As mentioned, the station is Grade II listed with the entry at the English Heritage website telling us:

Summary of Building

Underground railway station, opened 1889.

Reasons for Designation

Chesham Station, built for the Metropolitan Railway in 1889, is listed at Grade II for the following principal reasons:
 

  • Architectural interest: the most complete surviving example of a late-C19 rural Metropolitan station;
  • Historic interest: a vivid reminder of the Metropolitan Railway's early expansion into London's rural hinterland.
  • Ensemble value: the station building, signal box and water tower form an unusually coherent and intact group.

History

The Metropolitan Railway was the world's first underground line, opened in 1863 to ease surface traffic congestion and provide a passenger link between London's main northern railway termini at Paddington, Euston and Kings Cross. From the late 1860s the Metropolitan began to expand gradually through the northern suburbs and into the countryside beyond, where the company reaped large profits from the development of commuter housing. Harrow was reached in 1880 and Rickmansworth in 1885, with the extension to Chesham opening in July 1889; in 1892, however, the line was further extended from Chalfont to Amersham and Aylesbury, leaving the four-mile Chesham section as a shuttle-operated branch line which still operates, although a direct service to Central London is now planned.
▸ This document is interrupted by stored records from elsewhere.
r2SCAN+rVV10 run on C7H5Br2NO2 in P-1, +2% uniaxial strain along [010] (remark: doubtful) finished: CBM effective mass = 5.77 m_0
MS2 run on ordered Ca₀.₅Ba₀.₅InCl₃ in R3, No. 146 finished: CBM effective mass = 0.91 m_0
HSE06 run on Li2PtH6 in Fm-3m, +2% uniaxial strain along [110] finished: V/N = 8.3 Å³ per atom
RPA@r2SCAN run on MoPd in Pmma finished: heat of formation = -0.06 eV per atom
r2SCAN+rVV10 run on CuBiO₂ in Pma2, No. 28 finished: V/N = 16.3 Å³ per atom
PET-OMat-S (machine-learned potential) run on La₂Pd₄Pt₂Al in C2/m, No. 12 finished: frequency of the lowest Γ-point optical mode (negative values denote imaginary frequencies) = 47.01 cm^-1
rVV10 run on Mg₂Cu in Fm3̄m, No. 225 finished: average DOS within approximately ±0.2 eV of the Fermi level = 0.462 states/eV per atom, ⟨v_F⟩ = 9.535 10⁵ m/s
LDA run on CsGeO6Cl in P312 finished: CBM effective mass = 0.70 m_0
r2SCAN+rVV10 run on Ba₂Pd₆GaAs in R3̄m, No. 166, -1.5% uniaxial strain along [0001] finished: V/N = 21.5 Å³ per atom
PBEsol run on beta-ditantalum nitride, +0.75% biaxial strain in the (0001) plane finished: average DOS within approximately ±0.2 eV of the Fermi level = 0.352 states/eV per atom, total energy per atom referenced to zero strain = 2.025 meV per atom, half-trace of the in-plane stress tensor (compression negative) = 3.652 GPa
r2SCAN run on HfWO₄ in P4/nmm, No. 129, +2% biaxial strain in the (001) plane finished: cell parameter a = 3.619 angstrom, c = 9.706 angstrom, crystal density = 11.14 g/cm³, average nearest-neighbor distance = 2.171 angstrom, shortest O–X distance (X in the first shell) = 2.157 angstrom, longest O–X distance (X = first-shell neighbor) = 2.559 angstrom
HSE06 run on lithium oxide (Li₂O) in Pnma, No. 62 finished: V/N = 7.5 Å³ per atom [expt.: Li2O (Fm-3m): volume = 8.23 Å³/atom (diffraction)]
r2SCAN run on ordered Ba₀.₅Sr₀.₅Sn₂O₃ in Amm2, No. 38 finished: heat of formation = -2.00 eV per atom
r2SCAN+D3(BJ) run on C₂ZnN₂Se₂ in C2/m, No. 12, at 0.5 GPa finished: cell parameter a = 12.09 angstrom, unit cell dimension b = 3.652 angstrom, c = 5.753 angstrom, crystal density = 3.606 g/cm³, average nearest-neighbor distance = 1.552 angstrom, average distance from the Zn site to its 4 nearest neighbors = 2.566 angstrom
MACE-MPA-0 (machine-learned potential) run on Ni₂HfSi in Pmma, No. 51 (remark: without LO-TO splitting) finished: maximum zone-center phonon frequency (no LO-TO splitting) = 560 cm^-1
HSE06 run on ordered Cs₀.₅Na₀.₅Te₀.₅Se₀.₅ in P3m1, No. 156 finished: heat of formation = -0.91 eV per atom
HSE06 run on Co₂Pt₂Ni₃ in C2/m, No. 12, +2.4% uniaxial strain along [010] (remark: doubtful: it relaxed to a cell whose proportions differ from the given one's by over 8%) finished: average DOS within approximately ±0.2 eV of the Fermi level = 0.269 states/eV per atom, spin polarization around the Fermi energy = -16.53 %, largest atomic spin magnetic moment = 2.372 μB, total energy per atom referenced to zero strain = 2.920 meV per atom, σ (uniaxial, tension positive) = 3.397 GPa
PBEsol run on Zr3GeP in Cm, Cm order with 50% unlike pairs finished: heat of formation = -0.93 eV per atom
r2SCAN run on Ag₂Cd₃Sn in C2/m, No. 12 finished: average DOS within approximately ±0.2 eV of the Fermi level = 0.307 states/eV per atom
r2SCAN run on AgCuIn in P-6m2, at 6 GPa finished: V/N = 16.2 Å³ per atom
TPSS run on Bi₂Si₃O₉ in P6₃/m, No. 176 finished: CBM effective mass = 0.84 m_0
PET-OMAD-S (machine-learned potential) run on Cu3VSe4 in I-42m finished: V/N = 20.2 Å³ per atom
r2SCAN+D3(BJ) run on ZrSn3TeS7 in Pm finished: average DOS within approximately ±0.4 eV of the Fermi level = 0.109 states/eV per atom
r2SCAN run on CaTiF5 in Immm (remark: not the ground state) finished: largest atomic spin magnetic moment = 0.892 μB
rev-vdW-DF2 run on ordered PtS₁.₅Te₀.₅ in C2/m, No. 12 finished: heat of formation = -0.41 eV per atom
r2SCAN run on Mn₇Pd₉ in I4/mmm, No. 139, at 9 GPa (remark: not the ground state) finished: cell parameter a = 8.210 angstrom, c = 6.767 angstrom, crystal density = 9.773 g/cm³, average nearest-neighbor distance = 2.610 angstrom, shortest Pd–X distance (X in the first shell) = 2.581 angstrom, longest Pd–X distance (X = first-shell neighbor) = 3.166 angstrom
PBEsol run on Ti₅Si in Cmmm, No. 65, at 5 GPa finished: average DOS within approximately ±0.2 eV of the Fermi level = 1.284 states/eV per atom, H − H(R32) = 14.57 meV per atom
PBEsol run on Ti₄N₃ in I4/mmm, No. 139 finished: V/N = 10.6 Å³ per atom
PBEsol run on ordered PuIn₀.₅Ga₀.₅ in P4/mmm, No. 123 finished: Debye temperature (elastic) = 205.6 K
HSE06 run on La₁₂PdAuIn₄ in P6̄2m, No. 189, -2.25% biaxial strain in the (0001) plane finished: average DOS within approximately ±0.4 eV of the Fermi level = 0.993 states/eV per atom, half-trace of the in-plane stress tensor (compression negative) = -1.164 GPa
r2SCAN run on YbPt in Pm3̄m, No. 221, +2.4% biaxial strain in the (111) plane (remark: doubtful) finished: ⟨v_F⟩ = 0.348 10⁵ m/s
LDA run on Ba3CaO4 in Cmmm (remark: doubtful: it includes the strain energy of another functional's geometry) finished: heat of formation = -2.85 eV per atom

The booking hall interior was partly remodelled in the 1980s with the introduction of the Underground Ticketing System, but otherwise the buildings have seen little alteration. Measured from Charing Cross, Chesham is the most distant from central London of all the stations on the Underground network.

Details

Underground railway station, opened 1889.

MATERIALS: Entrance building of stock brick with Welsh slate roof; platform canopy with cast-iron columns and timber valancing.

PLAN: L-shaped entrance building with booking hall in short return section to north and offices, waiting room and toilets in longer arm to south. Single canopied platform.

EXTERIOR: Entrance building's short façade to station forecourt has two cross-casement windows with moulded stone heads and cills, flanking central doorway set beneath an off-centre canopy supported on two timber posts with curved braces (the middle post has been removed). Low hipped roof with two brick stacks. Single platform with four-bay canopy, the latter comprising a ridge-and-furrow roof supported on cast-iron columns and decorative openwork spandrel-brackets.

INTERIORS: Booking hall has original fireplace, cornice and matchboard panelling, vertical to dado height and horizontal above. Waiting room has modern tiles below dado but original boarding and cornice above. Original boarded partitions in gents' toilets.

SUBSIDIARY FEATURES: Square brick water tower to south, treated as a Classical composition with keystone relieving arches and dentil course, surmounted by a large iron tank. Timber signal box on brick base opposite platform, with curved eaves brackets and hipped slate roof.